No one is going to feel bad for the Rangers and no one should feel bad for them. Yes, it sucks that Rick Nash has missed two straight games and will miss his third on Saturday, but part of being a good team is having depth and the Rangers don’t have much of it even when they are at full strength. Some people want to blame the lack of depth on the Nash deal that saw Brandon Dubinsky and Artem Anismov get shipped to Columbus, but if you want two dimes for a quarter then I can’t help you.

If the Yankees used “Heroes remembered, legends born” last season and are going with “A Timeless Legacy” in 2013, well John Tortorella gave us the 2012-13 Rangers’ slogan: “Grab points when we can.” Because when the lockout ended, coming off an Eastern Conference Finals appearance and with the addition of Rick Nash, “Grab points when we can” was exactly how I thought this season would play out. I was terribly mistaken to think that the number 1 seed a year ago could possibly keep up their level of play. Stupid me. So eff it! “Grab points when we can!” Let’s go Rangers!

On whether or not he sees the power play getting more consistent.

“I thought the past couple of games it’s been OK. We scored a big goal tonight. We still … we don’t have enough guys playing. We don’t.
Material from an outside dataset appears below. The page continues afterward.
Calculated properties

zinc-blende ZnSe [F-43m] was studied in HSE06, with r²SCAN's spin-orbit correction, where its theoretical photodiode band gap equals 2.36 eV. orthorhombic AlYGeO₅ [No. 55] (temperature: 300) was studied in HSE06, where its BTE-calculated κ_latt in the direction of easiest heat flow at room temperature (DFT-HSE06) equals 11.33 W/m·K, its isotopically pure mean κL at room temperature (HSE06, BTE) equals 10.17 W/m·K, its proportion of heat-carrying phonon scattering due to 4-phonon interactions at room temperature (Peierls-Boltzmann equation, HSE06 hybrid functional) equals 3.0 %, its phonon mean free path at which the normalized cumulative κL reaches 0.5 (BTE with HSE06, T = 300 K) equals 59.2 nm, its a-axis lattice thermal conductivity at room temperature (BTE, HSE06) equals 8.38 W/m·K and its lattice thermal conductivity κb at room temperature from HSE06 BTE calculations equals 10.48 W/m·K. Within PBEsol, the (0001) surface plane of hexagonal Ta₃KS₆ [No. 189] is found to have a specific surface energy of 0.2 J m⁻². Within r²SCAN, from the optical spectrum, tetragonal Zn₃Fe₂ [No. 139] is found to have a free-carrier plasma energy of 6.44 eV. tetragonal In₃Mg₅Na₂ [No. 139] was studied in r²SCAN+rVV10, where its formation energy equals -0.1 eV/atom. TiNiSi-type AlPdY was studied in r2SCAN, where its ρ equals 6.21 g/cm^3, its energy relative to the most stable decomposition products equals -47 meV atom⁻¹, its cohesive energy Ec equals 4.85 eV/atom and its N(EF) equals 0.44 per eV per atom. Within Boltzmann equation in r²SCAN+rVV10, rhombohedral InScTe₂ [No. 166] is found to have a Wigner coherence term as a fraction of the total lattice thermal conductivity at room temperature (r2SCAN, Boltzmann transport) of 6.26 % and a mean phonon Γ/ω at room temperature (r2SCAN BTE) of 3.60 %. triclinic Ru₇Ba₂O₁₈ [No. 2] was studied in HSE06, where its theoretical smallest direct band-gap energy Eg,dir equals 1.19 eV. cubic CdMg₃S₄ [No. 215] was studied in HSE06, where its theoretical bandgap equals 3.8 eV. Within linear response in r²SCAN, monoclinic Sn₈Ni₇ [No. 10] is found to have a total EPC strength of 0.243. Within r2SCAN, trigonal Al₂MoTi₃ [No. 164] is found to have a second-largest principal plasma energy ħω_p as a fraction of the largest of 1, a solar absorptance of a flat surface of 43 %, a light transmittance τv of a layer of thickness 200 nm under daylight illumination of 0.00 %, a localized surface plasmon resonance quality factor −ε1/ε2 at 555 nm of 0.00, a spectral reflectance at 555 nm of 58 % and a reflectivity difference ΔR between polarisations at λ = 555 nm of 0 points. The (0001) surface plane of rhombohedral SrBa₂TeO₆ [No. 148] was studied in r2SCAN, where its specific surface energy equals 1.1 J m⁻². Within r²SCAN+rVV10, the (112̄2) surface plane of hexagonal tricesium monoxide [No. 193] is found to have a specific surface energy of 0.1 J m⁻². Within r2SCAN, the (120) surface plane of columbite titanium dioxide is found to have a specific surface energy of 1.2 J m⁻². As measured, TiO2 (rutile, P42/mnm) has a mean surface energy of 2.2 J/m² (anhydrous surface). Within r2SCAN, NdFe4Co [P-6m2] (remark: 4f moments left out) is found to have a net magnetic moment μ of 1.9 μB per atom. Ag2MgSiTe4 [I-42m] was studied in r2SCAN, where its r2SCAN electronic dielectric constant equals 8.00. tetragonal GaNdSb₂ [No. 122] was studied in Meep, on r²SCAN+rVV10, where its extinction ratio of the wire-grid polarizer at 193 nm equals 12.6 dB and its wire grid polariser transmission at 193 nm equals 30 %. tetragonal CuSrF₄ [No. 140] was studied in r2SCAN, where its net magnetic moment μ equals 0.0 μB per atom. Within r²SCAN+U, kambaldaite (NaNi₄(CO₃)₃(OH)₃·3H₂O) is found to have a ρ of 3.20 g/cm^3 and an energy relative to the most stable decomposition products of 1 meV atom⁻¹. When it is measured, the density is 3.18 g/cm³ (kambaldaite, measured specific gravity). orthorhombic Ta₄GeC₂ [No. 63] was studied in the bands' velocities (r²SCAN, with PBEsol's spin-orbit correction), where its unscreened plasma frequency (r2SCAN, spin-orbit corrected where applicable) equals 3.00 eV. copper molybdate-III [No. 2] was studied in r2SCAN, where its ρ equals 5.56 g/cm^3, its energy relative to the most stable decomposition products equals -7 meV atom⁻¹ and its cohesive energy Ec equals 5.13 eV/atom. Within r²SCAN+rVV10, MgZn2Te3 [Imm2] is found to have a r2SCAN phonon thermal conductivity in the a direction at room temperature from Boltzmann transport theory of 14.38 W/m·K, a κ_lat,b (300 K, BTE, r2SCAN) of 12.91 W/m·K, a lattice thermal conductivity along [001] at room temperature obtained by solving the BTE with r2SCAN force constants of 12.90 W/m·K, a phonon mean-free-path at a normalised accumulated thermal conductivity of 0.5 at room temperature (Peierls–Boltzmann equation, r²SCAN) of 378.0 nm, a Tr(κL)/3 of the isotopically pure material at room temperature (BTE, r2SCAN functional) of 13.83 W/m·K and a four-phonon contribution to the total scattering rate of heat-carrying phonons at room temperature (BTE, r2SCAN) of 20.7 %. pyrochlore yttrium pyrogermanate [No. 227] (temperature: 300, mass of: Y, mass: 169.0) was studied in Boltzmann equation in the hybrid HSE06, with Y's mass set to 169, where its off-diagonal share of the phonon thermal conductivity at room temperature in an HSE06 BTE calculation with the mass of one atomic species changed equals 10.02 %, its relative contribution of four-phonon processes to the scattering of heat-carrying modes at room temperature, from the HSE06 Boltzmann transport equation with the atomic mass of one element modified equals 11.4 %, its Λ50% of κL accumulation (300 K, BTE, HSE06, one element's mass changed) equals 51.6 nm, its a-axis lattice thermal conductivity at room temperature (BTE, HSE06, atomic mass of one element modified) equals 5.91 W/m·K, its HSE06 phonon thermal conductivity in the b direction at room temperature from Boltzmann transport theory with one element's mass artificially altered equals 5.91 W/m·K and its κph parallel to c at room temperature from the Peierls–Boltzmann equation at the HSE06 level, with one element assigned a different mass equals 5.91 W/m·K. Within r2SCAN, monoclinic GaZn₅Rh₆ [No. 12] is found to have a formation energy of -0.5 eV/atom. Within r2SCAN, the (110) surface of BaSrTi2O6 [P4mm] is found to have an ionization potential (IP) of 6.3 eV. Within Boltzmann equation in r²SCAN, with Ge's mass set to 47.9, orthorhombic Sn₈TiGeO₂₀ [No. 35] (temperature: 300, mass of: Ge, mass: 47.9) is found to have a κl,avg (300 K, BTE, r2SCAN, mass of one element modified) of 17.48 W/m·K, a r2SCAN Boltzmann-transport lattice thermal conductivity κl along the best-conducting direction at room temperature after mass substitution on one element of 19.63 W/m·K, a r2SCAN BTE phonon thermal conductivity κph in the direction of poorest heat conduction at room temperature, with one element assigned a different mass of 15.78 W/m·K, a κL,max/κL,min at room temperature (r²SCAN, BTE, mass of one element modified) of 1.24, a direction-averaged κL at room temperature without isotope scattering (r2SCAN phonon BTE, modified atomic mass for one element) of 17.97 W/m·K and a mean relative phonon linewidth at room temperature (BTE, r2SCAN, one element's mass changed) of 1.22 %. The (001) surface plane of orthorhombic AlCu₂La₂ [No. 71] was studied in r2SCAN, where its specific surface energy equals 0.9 J m⁻². Within r2SCAN, Fe3GaSi2 [P4/mmm] is found to have an average volume per atom of 11 A^3/atom. MgZn2-type Na₂K was studied in r2SCAN, where its bulk modulus equals 6 GPa. Y3AlS6 [Cmc21] was studied in r2SCAN, where its average volume per atom equals 23 A^3/atom. hexagonal NbLiB₄ [No. 191] was studied in r2SCAN, where its ρ equals 4.26 g/cm^3, its energy relative to the most stable decomposition products equals 36 meV atom⁻¹, its cohesive energy Ec equals 5.98 eV/atom and its N(EF) equals 0.10 per eV per atom. Within HSE06, orthorhombic SrTl₂O₄ [No. 62] is found to have a theoretical bandgap of 1.2 eV.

But we get a point, so we just gotta keep trying to grind way and get points until we have our full team playing here.”

Here are the facts aside from the most telling stat the the Rangers are 4-for-31 on the power play in February and last in the league on the power play on the year.

1. Rick Nash didn’t play on Thursday night.

2. Of Rick Nash’s 292 career goals, 83 (28 percent) of them have come on the power play. Of Rick Nash’s 267 career assists, 100 of them have come on the power play (37 percent).

3. Of Rick Nash’s 183 power-play points, one of them has come with the Rangers.

What does all of this tell us? Two things.

1. With Rick Nash in the lineup, the power play still sucks and Tortorella shouldn’t be blaming his absence on the special teams’ struggles.

2. The players Rick Nash plays with on the power play shouldn’t be on the power play.

How do we know this?

Rick Nash was a productive special teams player on the worst team in the league. He’s now supposedly playing with better players on the man advantage, but for some reason the power play isn’t scoring and it certainly isn’t because of him.

The power play needs new personnel. Michael Del Zotto doesn’t belong on the first unit and that needs to be the first change. Pierre McGuire told Mike Francesa that when Tortorella was an assistant coach he was a special teams expert, which only further complicates the situation since this should have been fixed by now.

(Everything else from Tortorella’s answer is the same as the first answer. Poor, Torts! He doesn’t have his best player! But his team has had the lead in their last three losses, but let’s not talk about that.)

On what was working on the line when Halpern jumped up with Callahan and Pyatt in the third.

“They forechecked. They had the puck.”

Can’t argue there.

On why he thought it was necessary to make that line change.

“Because we weren’t developing any offense, Pat.”

Fair enough.

On if he sympathizes a team that lost their number 1 goalie.

“Do I sympathize for what’s happened there? No, I … No.”

Then no one is going to sympathize with your injuries, so why keep bringing them up?

On if the play that injured Anderson was an accident.

“He was tripped. It was a goal too.”

OK.

On what happened with the quick whistle on Halpern’s waved-off goal.

“They said they must have lost site of the puck. I didn’t get an explanation. I don’t bother with that anymore.”

You don’t bother with should-have-been goals, but just said that Chris Kreider getting tripped into Craig Anderson should have been a goal. OK then…

On if Gaborik played better for the whole 60 minutes.

“Are you asking me a question or telling me, Zip? Ask me the question.

“That line played well.”

If Gaborik’s line is the only line that plays well on Saturday night in Montreal, I’ll have a postgame press conference to analyze on Sunday.